[Document passage — start]

The PGA Tour left Doral in 2016, ending a streak of pro events held annually on the legendary Dick Wilson course since 1962. No matter what comes next - a PGA Championship or a women's major perhaps? - the Blue Monster will always be a part of golf lore.
Redesign work by Gil Hanse in 2014 and 2015 has sharpened the Monster's teeth for the next generation to come. Hanse added more length, bunkers and a lot more water. The new lakes are especially evident at no. 15, a par 3 with a peninsula green, and no. 16, a great risk-reward, drivable par 4 for those who can carry the hazard. The watery stretch from no. 8 to no. 10 is incredibly nerve-wracking to play. With two par 5s, it tends to be the make-or-break moment in every round. Just ask Rory McIlroy, who rinsed his 3-iron, tossing it into the lake after a bad approach shot on no. 8 in 2015.
Hanse didn't dare tinker with the famous finishing hole, a par 4 named one of the scariest holes in golf by Golf Advisor. It's got triple bogey written all over it.
The Blue Monster remains one of the most expensive rounds in golf. It's money well spent, though, considering the impressive resort upgrades by Donald Trump since 2013 and the once-in-a-lifetime chance to slay the beast.

[Document passage — finish]

#### To do:
Use the passage about the Blue Monster course at Doral to answer these questions.
(a) In what year did the PGA Tour leave Doral?
(b) Which hole is described as a par 3 with a peninsula green?
(c) Who named the finishing hole one of the scariest holes in golf?

[Input data — start]

First-principles data

Task: estimate the HSE06 hybrid DFT result for the CuGaO4Sn2(100) surface [#12] (thickness t = 16.9 Å).
Answer: surface energy 0.16 J/m2

Task: estimate the HSEsol result for an atomically thin sheet of NbPtS2Se2 [#6] (2-layer slab).
Answer: calculated band gap 0.00 eV

Q: What does PBEsol+D3 give for the Cd5SSe2Te2(010) surface [#8] (thickness t = 4.4 Å) (remark: doubtful: it includes the strain energy of another functional's geometry)?
A: The surface energy is 0.42 J/m2.

Task: estimate the PET-OMat-S (machine-learned potential) result for AlNiRhY2 [#44].
Answer: lowest optical phonon at the zone centre (negative if imaginary) 105.7 cm⁻¹

Q: What does rVV10 give for a neutral S interstitial in Sn4GeSSe9 [P1] (30-atom cell, from the pure elements)?
A: The formation energy is 0.71 eV.

Q: What does DFT (PBEsol) give for Al3Ga2InN12Sc6 [#2]?
A: The volume is 10.3 Å³/atom.

Task: estimate the DFT (PBEsol) result for AgAl5Ti4 [#123].
Answer: density of states within about 0.2 eV of the Fermi level 0.744 states/eV per atom, shear modulus (Hill average) 61.04 GPa, Young's modulus (Hill average) 156.4 GPa, elastic constant C11 207.4 GPa, elastic constant C12 53.44 GPa and elastic constant C13 98.41 GPa

Q: What does TASK give for MgScAg2F7 [Imm2]?
A: The calculated widest gap near the Fermi level is 3.882 eV and the calculated gap between filled and empty levels is 3.882 eV.

Q: What does DFT-LDA give for a Sn_W center in tungstenite (tungsten disulfide) [#194] (sublattice concentration 1/8) (remark: doubtful: it includes the strain energy of another functional's geometry)?
A: The substitution energy is 5.48 eV.

Q: What does r2SCAN meta-GGA give for a neutral Nb-on-Hf antisite in Hf2NbAl [Cmcm] (32-atom cell)?
A: The mean outward shift of the defect site's first shell of neighbours is -0.030 Å and the largest shift of a host atom is 0.074 Å.

Task: estimate the DFT (PBEsol) result for a Hg_Au center in AuPd3Zn4 [#123] (sublattice concentration 1/4).
Answer: substitution energy 0.62 eV

Task: estimate the r2SCAN meta-GGA result for BrHK2O [#11].
Answer: calculated band gap 4.28 eV

Q: What does optB88-vdW give for a V_Sb^× center (4-fold site) in Ba2Pd4Sb3Sc [#115] (30-site supercell)?
A: The density of states within about 0.4 eV of the Fermi level is 0.638 states/eV per atom.

Task: estimate the DFT-LDA result for the InPd2Zr(110) surface [#123] (thickness t = 4.8 Å).
Answer: density of states within about 0.2 eV of the Fermi level 0.892 states/eV per atom

Task: estimate the r2SCAN meta-GGA result for a Co_Pd^× center in CoNi2Pd [#8] (36-atom supercell, referenced to the pure elements).
Answer: formation energy -0.16 eV

Task: estimate the HSE06 hybrid DFT result for the (110) surface of MgNi2Al [Fm-3m] (4.1 Å film).
Answer: work function 3.81 eV

Q: What does MGGAC give for a Ni_Co center in AlCo2Mn [#225] (12.5% Ni substitution)?
A: The density of states within about 0.4 eV of the Fermi level is 0.562 states/eV per atom, the spin polarisation near the Fermi level is 25.25 %, the net spin moment of the cell is 17.38 μB and the largest spin moment on one atom is 3.123 μB.

Q: What does r2SCAN meta-GGA give for a Sr_Ba^× center in BaSrTe2 [#123] (32-atom supercell, referenced to the pure elements)?
A: The formation energy is 0.09 eV.

Task: estimate the r2SCAN meta-GGA result for CSSeY4 [#74].
Answer: mean distance from Se to its 6 nearest neighbours 2.766 Å

Task: estimate the SG4 result for Ge2NiPd [#31].
Answer: density of states within about 0.4 eV of the Fermi level 0.322 states/eV per atom

Q: What does HSE06 hybrid DFT give for Cd4O2Rb4S3Se [#1]?
A: The density is 4.501 g/cm³, the mean distance to the nearest neighbour is 2.496 Å, the lattice constant a is 6.899 Å, the lattice constant b is 7.407 Å, the lattice constant c is 8.434 Å and the mean distance from Se to its 3 nearest neighbours is 2.714 Å.

Q: What does MGGAC give for the Ag2Pt(10-11) surface [#164] (thickness t = 11.4 Å)?
A: The work function is 4.54 eV.

Task: estimate the r2SCAN meta-GGA result for La6Sb5Se [#12] (remark: doubtful).
Answer: density of states within about 0.4 eV of the Fermi level 0.241 states/eV per atom

Q: What does MGGAC give for Ruddlesden–Popper Li2O7SrTa2 [#139]?
A: The calculated widest gap near the Fermi level is 2.832 eV and the calculated gap between filled and empty levels is 2.832 eV.
As measured, it has a band gap of 3.9 eV (powder, diffuse reflectance).

Task: estimate the WC result for a La_Y center in AuSiY [#186] (sublattice concentration 1/8).
Answer: density of states within about 0.4 eV of the Fermi level 0.444 states/eV per atom

Q: What does DFT (PBEsol) give for a Nb_Ba center in rhombohedral double perovskite Ba2BiO6Ta (sublattice concentration 1/6) (remark: doubtful)?
A: The substitution energy is 3.70 eV.

Task: estimate the r2SCAN meta-GGA result for the (11-20) surface of Mn2ZnC [R-3m] (4.2 Å film) (remark: doubtful).
Answer: surface energy 2.04 J/m2

Task: estimate the EAM (force field) result for Co4FePd4Pt [#25].
Answer: shear modulus (Hill average) 62.97 GPa, Young's modulus (Hill average) 170.5 GPa, highest zone-centre vibration of the computed cell 256.9 cm⁻¹, energy of mixing from FeCo4Pt5 and FeCo4Pd5 in the Pmmm structure 3.196 meV/atom, Poisson's ratio (Hill average) 0.354 and longitudinal speed of sound in a polycrystal 4.910 km/s

Task: estimate the r2SCAN meta-GGA result for AuLa8Zn2 [#12].
Answer: formation energy -0.28 eV/atom

Q: What does HSE06 hybrid DFT give for AlIn3O8Zn2 [#166]?
A: The lattice constant a is 6.207 Å and the lattice constant c is 14.98 Å.

Task: estimate the r2SCAN meta-GGA result for an atomically thin sheet of SnTe (tin(II) telluride) [#62] (1L).
Answer: calculated band gap 0.95 eV
In the lab, SnTe (ferroelectric distorted rock salt, 1 unit cell thick, Fm-3m) shows a band gap of 1.5 eV (few layers, film, 0.63 nm, (001) face, 4.7 K, scanning tunneling spectroscopy).

Task: estimate the DFT (PBEsol) result for Cu2InSSe2 [#9].
Answer: volume 21.3 Å³/atom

[Input data — finish]

#### Output:
(a) 2016
(b) No. 15
(c) Golf Advisor